__Work to be completed__:
The reply to the records below should contain exactly the lines from the line with "O -9.005 -4.855 -6.101" through the line with "O -6.611 -7.901 -2.969", and nothing besides.

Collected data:
Relaxed structures from a DFT study of Re on Si's site in SiO2 (P3221)

They can include metastable forms and reference structures, such as a clean host or a free molecule. Learned potentials proposed many of the starting structures, and made any amorphous part.

A periodic cell (O48ReSi23, charge -1, atomic moments summing to 1.9 μB), relaxed in r2SCAN:
72
Lattice="-4.9196 -8.521 0 -9.8392 0 0 0 0 -10.8317" pbc="T T T"
Si -13.408 -6.271 -10.797
Si -6.065 -1.993 -10.816
O -9.5 -2.058 -10.52
O -6.971 -5.941 -10.318
O -11.926 -6.06 -10.204
O -4.583 -1.782 -10.213
O -9.38 -6.574 -9.693
O -7.075 -2.485 -9.659
O -2.132 -2.537 -9.695
O -4.579 -6.641 -9.597
Si -8.593 -2.153 -9.178
Si -10.875 -6.598 -9.079
Si -6.074 -6.426 -9.05
Si -3.589 -2.269 -9.038
O -11.118 -8.177 -8.796
O -8.769 -0.71 -8.508
O -6.632 -7.804 -8.427
O -4.11 -3.634 -8.356
O -9.088 -3.442 -8.32
O -10.824 -5.468 -7.901
O -6.104 -5.28 -7.906
O -3.501 -1.124 -7.907
Re -12.321 -8.496 -7.313
Si -7.497 -8.499 -7.255
Si -9.983 -4.252 -7.248
Si -5.097 -4.219 -7.208
O -8.427 -7.375 -6.576
O -11.013 -3.211 -6.552
O -5.948 -2.999 -6.57
O -13.754 -7.686 -6.214
O -4.227 -4.976 -6.079
O -9.005 -4.855 -6.101
O -1.676 -0.659 -6.101
O -6.389 -0.377 -5.716
Si -3.718 -6.352 -5.366
Si -8.52 -6.241 -5.434
Si -10.987 -2.032 -5.444
Si -6 -1.907 -5.363
O -12.035 -6.066 -4.866
O -9.489 -1.812 -4.896
O -4.504 -1.831 -4.763
O -7.077 -6.004 -4.744
O -9.547 -6.745 -4.296
O -7.024 -2.48 -4.235
O -2.072 -2.487 -4.188
O -4.593 -6.58 -4.016
Si -11.033 -6.543 -3.7
Si -8.518 -2.238 -3.68
Si -3.552 -2.309 -3.568
Si -6.111 -6.473 -3.533
O -11.538 -7.878 -2.961
O -6.611 -7.901 -2.969
O -9.091 -3.602 -3.041
O -4.123 -3.682 -2.945
O -10.955 -5.402 -2.558
O -8.514 -1.098 -2.531
O -6.115 -5.369 -2.351
O -3.547 -1.17 -2.418
Si -10.044 -4.251 -1.913
Si -5.067 -4.28 -1.773
Si -7.558 -0.005 -1.825
Si -2.617 -0.008 -1.803
O -11.104 -3.186 -1.306
O -8.448 -7.356 -1.187
O -13.41 -7.429 -1.096
O -5.979 -3.13 -1.127
O -9.051 -4.838 -0.779
O -4.084 -4.906 -0.657
O -6.592 -0.662 -0.717
O -1.688 -0.651 -0.648
Si -8.454 -6.164 -0.091
Si -11.039 -2.096 -0.112

A periodic cell (O48ReSi23, charge -1, atomic moments summing to 1.9 μB), relaxed in r2SCAN:
72
Lattice="-4.9196 -8.521 0 -9.8392 0 0 0 0 -10.8317" pbc="T T T"
Si -13.44 -6.294 -10.789
Si -6.112 -1.948 -10.778
O -9.522 -2.008 -10.469
O -7.013 -5.976 -10.313
O -11.971 -6.146 -10.161
O -4.619 -1.73 -10.209
O -2.175 -2.556 -9.763
O -9.43 -6.63 -9.736
O -4.623 -6.743 -9.633
O -7.115 -2.366 -9.586
Si -6.106 -6.49 -9.065
Si -3.611 -2.273 -9.07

__Answer section__:
O -9.005 -4.855 -6.101
O -1.676 -0.659 -6.101
O -6.389 -0.377 -5.716
Si -3.718 -6.352 -5.366
Si -8.52 -6.241 -5.434
Si -10.987 -2.032 -5.444
Si -6 -1.907 -5.363
O -12.035 -6.066 -4.866
O -9.489 -1.812 -4.896
O -4.504 -1.831 -4.763
O -7.077 -6.004 -4.744
O -9.547 -6.745 -4.296
O -7.024 -2.48 -4.235
O -2.072 -2.487 -4.188
O -4.593 -6.58 -4.016
Si -11.033 -6.543 -3.7
Si -8.518 -2.238 -3.68
Si -3.552 -2.309 -3.568
Si -6.111 -6.473 -3.533
O -11.538 -7.878 -2.961
O -6.611 -7.901 -2.969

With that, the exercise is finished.